Learning Spanish

Domus

Veteran
Location
Sunny Radcliffe
Frustrated by not being able to speak another language I have signed up for lessons at the local adult learning centre. At my advanced age I am struggling to retain it. Looking online there seems to be a few Language exchange sites where you can chat on Zoom and help each other. ie a Spaniard who is looking to improve their English who can help me improve my Spanish. I suppose it is a 21st century penpal scheme.
Has anyone used such a thing? I don't want to register and be bombarded by offers of marriage from a Phillipino bride etc. :eek:
 

Brandane

Rain magnet.
Location
Costa Clyde.
Buena suerte!
 

ColinJ

Puzzle game procrastinator!
Ha ha!

I have never used such a service, but would also quite like to learn Spanish (and/or French and/or Danish).

You can get endless practice listening to Spanish (French, Danish...) by watching boxsets of foreign dramas on Netflix, Prime, iPlayer, All4 etc. and the subtitles are there for you to check your understanding. I suppose you could pause the playback and repeat what you had just heard.

Very handy if you want to learn how to say "We will kill one of the hostages every hour until you get us 10 million euros and a helicopter"! :okay:
 

DCLane

Found in the Yorkshire hills ...
Hola. Como estas?

Mucha gente quire mejorar su Inglés.

My suggestion is to give it a try. And anyway, Filipino brides speak Filipino. You're more likely to get someone from Mexico or similar ;)

P.S. My Spanish is atrocious. I should be able to speak it since my Father's fluent in Spanish and Catalan, but I never really learnt properly.
 

AndyRM

XOXO
Location
North Shields
Seconded on the "watch stuff" front. But bear in mind that accents can vary wildly, same as English really.

I'm fluent in French, but in my final year of high school we had a Québécois PE teacher who I could barely understand.
 

JtB

‘Diversity’ helps make the world a beautiful place
Location
North Hampshire
When I married a Spanish señorita I couldn’t speak Spanish and she couldn’t speak English.

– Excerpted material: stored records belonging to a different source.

The valence and conduction bands of Ba4Ga4SnSe12 are separated by 2.16 eV.

The bandgap of Cu2GeS1.2Se1.8 (1.26 eV) is narrower than that of CsInSe2 (2.81 eV).

$E_g$(Zn4B6O12Se) = 4.42 eV.

Zn0.11Cd0.89Se exhibits a bandgap of 1.82 eV.

Cs2HgSe2(H2O)2 is a semiconductor with a bandgap of 2.4 eV.

The bandgap of ruthenium diselenide (RuSe2) is 0.9 eV.

Consider Bi2TeSe2, which has a bandgap of about 0.25 eV.

Nb5Se4 is a metal ($E_g$ = 0 eV).

What is the bandgap of Hg0.85Mn0.15Se? It is 0.41 eV.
Measured properties

formula & method & melting point [°C] \\
\hline
(NPCl2)4 & experiment & 123.5 \\
Fe0.947O & experiment & 1371 \\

Mg3Al2Si3O12 is an insulator whose band gap is about 8.7 eV. Tb4Ti(SeO)4 is characterized by a band gap of 0.33 eV. $E_g$(Rb1.56Ni0.78Ti7.22O16) = 2.45 eV. Na2MoO4 is known to have a band gap of about 4.57 eV. Consider BaAl2B2O7, which has a band gap of 6.19 eV. Take the band gap of KTiNbO5 to be 3.6 eV. The band gap of Zn2TiO4 (3.44 eV) is narrower than that of ScCuCa0.05O2 (3.93 eV). YOF ($E_g$ = 7.2 eV) is an insulator. Sr2ZnGe2O7 has a band gap of 4.31 eV.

Reported measurements

compound & method & elastic constant C11 [GPa] \\
\hline
MgO & experiment & 297.4 \\
InSb (200 K) & experiment & 66.07 \\
Bi (trigonal, 298 K) & experiment & 62.3 \\
CoO & experiment & 256 \\
Nb0.767Mo0.233 (Im-3m, bcc, 300 K) & experiment & 286 \\
Ag (Fm-3m, A1, adiabatic, 77 K) & experiment & 130.5 \\
Cr (adiabatic, 77 K) & experiment & 391 \\
KF (295 K) & experiment & 64.9 \\
TiO2 (P42/mnm, rutile) & experiment & 280 \\
NH4LiSO4 (II, 305.15 K) & experiment & 41.5 \\
NaF (Fm-3m, villiaumite, 298 K) & experiment & 97.1 \\
CoSi2 (298 K) & experiment & 225 \\
SrSO4 (celestite, 298 K) & experiment & 104 \\
MgO(Al2O3)2.61 (Fd-3m, spinel) & experiment & 299 \\
Pu (δ (fcc), stabilised with small amount of Ga, 298 K) & experiment & 35.3 \\
NaI (adiabatic, extrapolated to 0 K from 180-300 K, 0 K) & experiment & 37.11 \\
In (293 K) & experiment & 44.5 \\
Si (Fd-3m, diamond, 888 K) & experiment & 157.5 \\
Ti (hexagonal, 298 K) & experiment & 162.4 \\
FeS2 (Pa-3, pyrite, 298 K) & experiment & 379.4 \\
CdSe (hexagonal, 298 K) & experiment & 74.1 \\
CuI (F-43m, sphalerite) & experiment & 45.1 \\
Gd (P63/mmc, α, hcp, adiabatic, 298 K) & experiment & 66.7 \\
Zr (P63/mmc, hcp) & experiment & 143 \\
MgAl2O4 (Fd-3m, spinel, 298 K) & experiment & 282 \\
Th (140 K) & experiment & 77.2 \\
Pr (hexagonal, 298 K) & experiment & 49.4 \\
InSb & experiment & 66.08 \\
Na (athermal values, extrapolated to 0 K, 0 K) & experiment & 8.9 \\
PbF2 (cubic) & experiment & 91 \\
W (bcc) & experiment & 533 \\
Pd (293 K) & experiment & 222.13 \\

So I learnt Spanish from her in Spanish like a child learns its first language. In my opinion, “total immersion” (though not necessarily marrying your teacher) is the only way to learn and become fluent in a second language.
 

glasgowcyclist

Charming but somewhat feckless
Location
Scotland
I've done the language exchange thing and it's an excellent tool. I didn't use any of the current platforms though, instead I found contacts through language forums or friends and arranged either a weekly café/restaurant meeting or online. We'd do 30 minutes in English then 30 minutes in Italian and it was very helpful.

If you want to watch Spanish films or TV series, you can find these on Netflix (I'm currently watching The Heist, in Spanish).
There's a browser plugin for Netflix which was first called Language Learning with Netflix but is now called Language Reactor that gives you much more control and more features than the standard subtitles within Netflix. With LR you can see both English and Spanish subtitles simultaneously, you can pause the film and click on a particular word in the subtitle to see a definition.

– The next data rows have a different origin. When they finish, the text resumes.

Laboratory data

Task: give the experimental result for SrHfO3 (Pnma).
Answer: Ce3+ absorption energy 4.07 eV

Task: give the experimental result for Ca3Sc2Si3O12 (Ia-3d).
Answer: Ce3+ absorption energy 2.77 eV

Bandgap
- Cu₃SbSe₃: 0.95 eV
- CsAgPSe₃: 2.55 eV
- LaFS0.11Se0.89: 2.23 eV
- PdSbSe: 0 eV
compound & method & value [× 10⁻¹¹ per Pa] \\
\hline
Si (Fd-3m, 295 K): piezoresistance coefficient π44 (off-diagonal resistivity, as a fraction of the unstressed resistivity, per unit of shear stress in the cube axes, tension being positive) of p-type silicon with about 5e17 boron atoms per cm3, at room temperature & experiment & 108.3 \\
SiC (P63mc, 6-layer polytype, 295 K): piezoresistance coefficient π11 (relative change of the basal-plane resistivity per unit of tensile stress parallel to the current; negative means that it falls) of n-type 6H-SiC with 1.8e17 donors per cm3, at room temperature & experiment & -7.2 \\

Values from experiment

By experiment, one obtains for ZrV2 (McMillan) an electron–phonon coupling constant of 0.88.
By experiment, one obtains for Au (recommended thermodynamic lambda) an electron–phonon coupling constant of 0.17.
By experiment, one obtains for Mo (deduced from experiment) an electron–phonon coupling constant of 0.44.
Measurements on Mo0.8Re0.2 (Im-3m, bcc, McMillan) yield an electron–phonon coupling constant of 0.68.
Measurements on Ir (from Tc and Debye temperature with mu* = 0.13, McMillan) yield an electron–phonon coupling constant of 0.34.
Measurements on Ag (recommended thermodynamic lambda) yield an electron–phonon coupling constant of 0.13.
Measurements on Mo0.274Re0.253Ru0.335Pd0.051Pt0.087 (P63/mmc, hcp) yield an electron–phonon coupling constant of 0.59.
Measurements on In (face-centered tetragonal, tunnelling) yield an electron–phonon coupling constant of 0.805.
Measurements on Zr70Pd30 (amorphous, Coulomb pseudopotential taken as 0.13, McMillan) yield an electron–phonon coupling constant of 0.61.
Measurements on Zn (P63/mmc, hcp) yield an electron–phonon coupling constant of 0.38.
By experiment, one obtains for V3Ga (film, from electron relaxation time, Debye phonon spectrum assumed, 298 K) an electron–phonon coupling constant of 0.83.
Measurements on Pd17Se15 (polycrystal, from measured Tc and Debye temperature, McMillan) yield an electron–phonon coupling constant of 0.54.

Reported measurements

formula, source, value [1e-3 1/kbar]
"HgI (I4/mmm, 295 K): Relative pressure coefficient (1/ν)(dν/dP) of the Hg-Hg stretching A1g Raman mode of Hg2I2 (113 cm-1 at ambient pressure), under hydrostatic pressure in the tetragonal phase below 9 kbar, at room temperature; positive means the mode stiffens on compression", lab-measured, 3.8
Values from experiment

Pb5SbAsS8 (P21/m, geocronite) was studied experimentally, and its density equals 6.4 g/cm³.
As measured, B6O is found to have a density of 2.601 g/cm³.
Co(NH3)6Cl3 (given as specific gravity) was studied experimentally, and its density equals 1.7016 g/cm³.
As measured, BaCO3 (witherite, 299 K) is found to have a density of 4.308 g/cm³.
AuIn2 (cubic) was studied experimentally, and its density equals 10.3 g/cm³.
As measured, AgTmTe2 (tetragonal, AgGdTe2 type) is found to have a density of 7.78 g/cm³.
P4N4F8 (cyclic tetramer) was studied experimentally, and its density equals 2.239 g/cm³.
BaSO4 (powder, barite, pigment, printed as specific gravity) was studied experimentally, and its density equals 4.4 g/cm³.
As measured, Eu (Im-3m, bcc, 298 K) is found to have a density of 5.2484 g/cm³.
Ca2B5O8(OH)2Cl (P1, parahilgardite) was studied experimentally, and its density equals 2.71 g/cm³.
KCo(Au(CN)2)3 (P312, trigonal) was studied experimentally, and its density equals 4.48 g/cm³.
As measured, Cu2S (chalcocite, orthorhombic, specific gravity of mineral) is found to have a density of 5.7 g/cm³.
As measured, In4Sn3O12 (rhombohedral, calculated X-ray density) is found to have a density of 7.303 g/cm³.
As measured, KCl (Fm-3m, halite, from X-ray cell) is found to have a density of 1.989 g/cm³.
As measured, Ca0.24Na0.76Al1.24Si2.76O8 (plagioclase feldspar, natural mineral) is found to have a density of 2.64 g/cm³.
Ca0.9Li0.13Ge1.97 (P63mc, stacking variant of CaSi2 type, X-ray density) was studied experimentally, and its density equals 4.25 g/cm³.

Laboratory data

## Cu (293 K)
Measured results
resistivity: 1.78 μΩ cm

Laboratory data

- CdSe (hexagonal, point group 6mm, direct, 298 K): band gap (experimental) 1.74 eV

Another tool I came across recently is Youglish which will search all of Youtube for the phrase or word you want to hear in the target language. It returns video results with the word being used in context so you can hear how real native speakers say it and it does allow you to filter 'standard' Spanish from other Latin American pronunciations.
 
I can't really see the advantage of two learners bouncing off each other on different languages when there are so many better resources online. I'd see it as more useful at the "polishing" phase.

Spanishdict.com is very useful and incorporates videos.

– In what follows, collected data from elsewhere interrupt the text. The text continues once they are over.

Measured properties

U3Sb4 (body-centred cubic) | measured | unit cell a = 9.113 Å
AgHgSI (high-temperature modification, orthorhombic) | measured | unit cell a = 7.723 Å
Na3Sr(PO4)(CO3) (crawfordite, natural sample, about 0.81 Sr per formula) | measured | unit cell a = 9.187 Å, b = 6.707 Å, c = 5.279 Å
YbCr2Se4 (P6, hexagonal) | measured | unit cell a = 22.4 Å, c = 3.5 Å
CaCeFe2AlSi3O12(OH) (ferriallanite-(Ce), natural mineral, mixed rare earths) | measured | unit cell a = 8.962 Å, b = 5.836 Å, c = 10.182 Å
TiN (cubic) | measured | unit cell a = 4.235 Å
InBi (tetragonal) | measured | unit cell a = 5.015 Å, c = 4.781 Å
BaAmO3 (powder, CaTiO3 type, cubic) | measured | unit cell a = 4.365 Å
CuSmS2 (monoclinic, unique axis b) | measured | unit cell a = 6.496 Å, b = 7.133 Å, c = 6.799 Å
NaN3 (α, monoclinic, 292 K) | measured | unit cell a = 6.21 Å, b = 3.66 Å, c = 5.32 Å
BaC2 (I4/mmm, CaC2 type) | measured | unit cell a = 4.41 Å, c = 7.07 Å
(NH4)3MoO3F3 | measured | unit cell a = 9.1 Å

Measured properties

Nb3Sn (Pm-3n, polycrystal): Residual resistivity just above Tc of Nb3Sn containing about 1.0 at% Ni, up from 15 uOhm cm for undoped filaments made the same way (both ±20%); the Ni was added to the Nb core and its lattice site was not determined by measurement -> value 32 uOhm cm
NbGe2 (P6222, in the basal plane, 300 K): In-plane electrical resistivity (current along [10-10]) at 300 K of NbGe2 in the P6422 structure, the mirror image of P6222; an absolute value, not a difference between the two forms (residual resistivity 0.17 uOhm cm, resistance ratio 320) by measurement -> value 54 uOhm cm
Ti (P63/mmc, 1180 K): Electrical resistivity of Ti after the change from hcp to bcc (beta), at 1180 K, just above the 1166 K transformation (the hcp phase has 161.8 uOhm cm at 1160 K); room-temperature dimensions used by measurement -> value 147 uOhm cm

Researchers measured Er (P63/mmc, hcp) and found that its density is 9000 kg/m³. When CaSO4 (Cmcm, anhydrite (β)) is measured, the density is 2952 kg/m³. When Zn (polycrystal, 400 K) is measured, the density is 7070 kg/m³. Researchers measured Mn2O3 and found that its density is 4940 kg/m³.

Duolingo ( as much as I like it) for speaking practice is not great (and its Spanish is Latin American Spanish!). Although its forums are a great source of info.

YouTube and podcasts though, is where it's at.
In both, you can adjust the speed of playback, slowing speech down until you get it, then speeding back up.

I can't stress enough how speaking out loud really helps.

You don't say how long you've been at it or at what level you are?
It can be frustrating to be listening to something and not having a clue because it's more advanced than you are.
Surely the best people to practice with are your fellow students?
And your teacher should have some recommendations.

A thing I found very helpful was to use my phone's voice memo to record new vocabulary, maybe up to 20 words.
I could listen a few times then test myself. Then go back a few days later and try again. They were always there on the phone. A little and often can be a big help for retention.

Best of luck!
 

DCLane

Found in the Yorkshire hills ...
When I married a Spanish señorita I couldn’t speak Spanish and she couldn’t speak English. So I learnt Spanish from her in Spanish like a child learns its first language. In my opinion, “total immersion” (though not necessarily marrying your teacher) is the only way to learn and become fluent in a second language.

Love at first sight then? ;)

My brother-in-law and his wife couldn't speak to each other when they first met. He's not really learnt her language but she's fluent in his - which, given she's in his country is helpful.